“Back to the Future” at the Federal Trade Commission: Highlights from an Expert Panel Discussion

By Mark Jamison

In a recent AEI report, J. Howard Beales III and Timothy J. Muris explored the Federal Trade Commission’s (FTC) recent efforts to create a rulemaking framework with less public input and more political control to speed up decision-making processes. Beales, a former director of the FTC’s Bureau of Consumer Protection, and Muris, a former FTC chairman, convened an AEI panel with former FTC Commissioner Maureen K. Ohlhausen to discuss the report’s findings. AEI’s Mark Jamison moderated the conversation.

Below is an edited and abridged transcript of key highlights from the panel. You can re-watch the full event on AEI.org and read the full transcript here.

Mark Jamison: Tim, give us an overview of
why we should be concerned about FTC rulemakings amidst other concerns like
crime, inflation, and a war in Europe. Your report indicates this is quite
pressing.

Timothy J.
Muris: A problem with the FTC as the source of these transformative rules is:
The FTC is not a specialist agency. The FTC is a generalist agency. It’s
charged with prohibiting unfair methods of competition and unfair or deceptive acts
and practices over wide parts of the economy. The commission, as we envisioned
it—and as it was for the last 40 years up to the new leadership—saw itself
mostly as enforcing principles and rules of the road. The rules are so basic
that people don’t even think of them as rules. They’re rules like no fraud, you
ought to enforce your contracts, and rules about truth in advertising.

> _Directions for this task_: According to the FTC panel discussion, who moderated the conversation?

> _Source data_:
Simulation summary

formula & symmetry & theory & net magnetic moment μ [μB per atom] \\
\hline
rhombohedral SrGaSn$_{5}$ & R3m & r2SCAN meta-GGA & 0.0 \\
tetragonal Be$_{4}$SiP$_{4}$ & P$\bar{4}$2m & SCAN & 0.0 \\
orthorhombic SrCaAgF$_{5}$ & Pnma & r2SCAN meta-GGA & 0.0 \\
monoclinic Ni$_{3}$O$_{4}$ & C2/m & r2SCAN+U & 0.0 \\
orthorhombic Co$_{12}$Rh$_{3}$Pt & Imm2 & r2SCAN meta-GGA & 1.6 \\
ScFeGe & Pnnm & r2SCAN meta-GGA & 0.0 \\
LaCu5Si & P-1 & r2SCAN meta-GGA & 0.0 \\
tetragonal GdV & P4/nmm & r2SCAN meta-GGA & 3.8 \\
SrMoSiO6 & P-31c & r2SCAN meta-GGA & 0.0 \\
monoclinic Fe$_{2}$GeO$_{5}$ & P2/m & HSE06 hybrid DFT & 0.0 \\
monoclinic Hf$_{7}$Si & P2$_{1}$/m & r2SCAN meta-GGA & 0.0 \\
orthorhombic Ti$_{2}$SiO$_{6}$ & Pnma & r2SCAN+rVV10 & 0.0 \\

DFT results

- Pt2In3 [P-3m1], Na substituting for In (6-fold site), 1 in 18: r²SCAN+rVV10 density of states within about 0.4 eV of the Fermi level 0.224 states/eV per atom
- cobalt distannide [No. 140]: HSEsol density of states within about 0.4 eV of the Fermi level 0.309 states/eV per atom
- WAlO4 [No. 12], Pd-for-Al substitution, 1 of 8 replaced: SG4 calculated widest gap near the Fermi level 0.429 eV, calculated gap between filled and empty levels 0.000 eV
- Ag8SbAs2 [C2/m]: r2SCAN meta-GGA formation energy 0.11 eV/atom
- Au8Cu7Mo [Fmmm], close pair: EAM (force field) interaction energy of the pair (negative for attraction) -0.096 eV
- TcP3 [No. 62], (010) face, 6.1 Å thick: DFT-LDA work function 4.77 eV
- TiSnTe4 [Cmc21]: mBEEF calculated band gap 0.19 eV
- Pb2Sn2S3Te [P-1], (100) surface, 13.8 Å film: DFT (PBEsol) (remark: doubtful: the cells may differ in a second way, such as a distortion that only some of them made, so their differences needn't come from the stated change) calculated smallest direct gap 0.786 eV
- L21 Co2MnGa, Al-for-Ga substitution, 1 of 8 replaced: r2SCAN meta-GGA density of states within about 0.4 eV of the Fermi level 0.781 states/eV per atom, spin polarisation near the Fermi level 8.58 %, net spin moment of the cell 35.17 μB, largest spin moment on one atom 3.041 μB
- Zr3Au2Zn4 [No. 12], (001) face, 21.0 Å thick: HISS calculated band gap 0.00 eV
- In2Al3P2As3 [No. 5], (100) face, 4.5 Å thick: r2SCAN meta-GGA electron affinity 4.83 eV
- Fe8Sn [No. 139], (001) face, 7.1 Å thick: r2SCAN meta-GGA surface energy 2.02 J/m2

> _Reply to the task_: AEI's Mark Jamison.